**Exercise prompt**
Using the court judgment on the land in suit, explain why the Collector disposed of the land in favour of defendant No. 2 under Section 37 of the Bombay Land Revenue Code. Keep the explanation to one to three sentences.

J.W.F. Beaumont, C.J.
1. This is an appeal from the District Judge of Ratnagiri, who dismissed the plaintiffs' action on the preliminary ground that it was barred by limitation.
2. The dispute arises in this way. The plaintiff's allege that the land in suit is alluvial land, and that under Section 63 of the Bombay Land Revenue Code the Collector is bound, if with due regard to the interests of the public revenue he thinks the land should be disposed of, to offer the same to the occupant of the adjoining land (namely, the plaintiffs), the maximum price being three times the annual assessment. That claim was made as long ago as 1911, and in that year the Collector took the view that the land in suit was not alluvial land, that it was marsh land which vested in the Government, and on that view he disposed of the land in favour of defendant No. 2 under Section 37 of the Bombay Land Revenue Code.
3. The learned District Judge dismissed the suit on a preliminary point as to limitation on the authority of the case of Chhotubhai v. Secretary of State (1919) 22 Bom. L.R. 146, that case being a decision of this Court which undoubtedly is very similar on the facts to the present case. The learned District Judge states the proposition to be derived from that case in this way. He says:-
If it (the Collector's order) was correct plaintiffs have no cause of action, if it was not correct it was an order which requires to be set aside in order to enable plaintiffs to obtain relief. If it is an order which requires to be set aside then Article 14 of the Limitation Act applies and the present suit is barred by limitation.

**Provided material**

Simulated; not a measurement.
{"formula": "MnCoRhSi", "space_group": "F-43m", "property": "magnetic ground state among collinear orders", "method": {"name": "r²SCAN", "program": "dft", "known_error": "On metals of V to Ni other than oxides and halides in our tests, it told rightly whether a magnet has a net moment or is an antiferromagnet in 82 of 96, made strong magnets' net moments 14% too large on average, and gave moments to 13 of 22 that have no magnetic order. Its competing phases and elements may have used any of our builds. Put on one zero, their energies agreed within 0.13 meV per atom in nine of ten, but about one magnetic run in fifty ended in another state."}, "notes": ["The moments are spins alone, and a site's is that within a sphere whose radius is about 0.4 of its atom's shortest bond.", "The polarisation is averaged over about 0.1 eV.", "Moments that are too large can reverse the polarisation's sign, as they do in iron.", "r²SCAN puts the magnetic metals Cr, Fe and Co too low in energy beside many of their compounds, so one that has been made can seem unstable, most of all where that element is among its competing phases.", "In our tests r²SCAN made most magnetic metals' net moments too large, a few by over half. A weak moment can be several times too large, and even a large one may not be real."], "caution": "Some of these results are doubtful; see the notes after them.", "values": {"magnetic_order": "ferromagnetic", "kind_of_order_is_decided_in_this_method": true, "net_moment_μB_per_formula_unit": 5.0, "magnetisation_T": 1.2, "site_moments_μB": {"Mn": 3.46, "Co": 1.36, "Rh": 0.35, "Si": -0.05}, "spin_polarisation_at_fermi_level_percent": 96, "list_of_orders": [{"order": "parallel spins", "energy_meV_per_magnetic_atom": 0}, {"order": "spins opposed in 1/4 of the Co–Mn pairs at 2.51 Å, none of the Co–Co pairs at 4.10 Å and 1/4 of the Co–Mn pairs at 4.81 Å", "energy_meV_per_magnetic_atom": 142}, {"order": "spins opposed in 1/4 of the Co–Mn pairs at 2.51 Å, half of the Co–Co pairs at 4.10 Å and 7/12 of the Co–Mn pairs at 4.81 Å", "energy_meV_per_magnetic_atom": 165}]}, "structure": {"cell": {"a": 5.796}, "sites": [["Mn", "4a", 0, 0, 0], ["Co", "4c", 0.25, 0.25, 0.25], ["Rh", "4d", 0.75, 0.75, 0.75], ["Si", "4b", 0.5, 0.5, 0.5]], "relaxed_in": "r²SCAN", "starting_structure": "a calculated one from the Open Quantum Materials Database"}, "ground_state": {"method": "r²SCAN", "program": "dft", "energy_above_hull_meV_per_atom": 21}, "notes_on_the_results": {"notes": ["By their coarse meshes of k-points, the list's energies can be several meV off.", "This is the lowest state found from ten collinear starts. The list's distances and energies, per Mn or Co atom, are from rougher runs with fewer k-points, on the structure relaxed from parallel spins. With the two compared states relaxed and with the full k-points, the best other state of short period (spins opposed in half of the Co–Mn pairs at 2.51 Å, 2/3 of Co–Co at 4.10 Å and half of Co–Mn at 4.81 Å) lies 203 meV per Mn or Co atom higher. An order that turns over less often, as with two layers up and two down, or unevenly, as with one spin in four, lies closer to parallel spins, at +142 meV per Mn or Co atom in the rougher runs, but isn't counted as the best other state. At least one more order whose period is longer than the shortest in its direction lies closer too, and isn't counted either. The list leaves out further states, from +210 up.", "The minority spin has a gap of 1.24 eV, with the Fermi level within 0.05 eV of its lower edge."]}}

**Exercise result**
The Collector took the view that the land in suit was not alluvial land but marsh land which vested in the Government. On that view, he disposed of it in favour of defendant No. 2 under Section 37.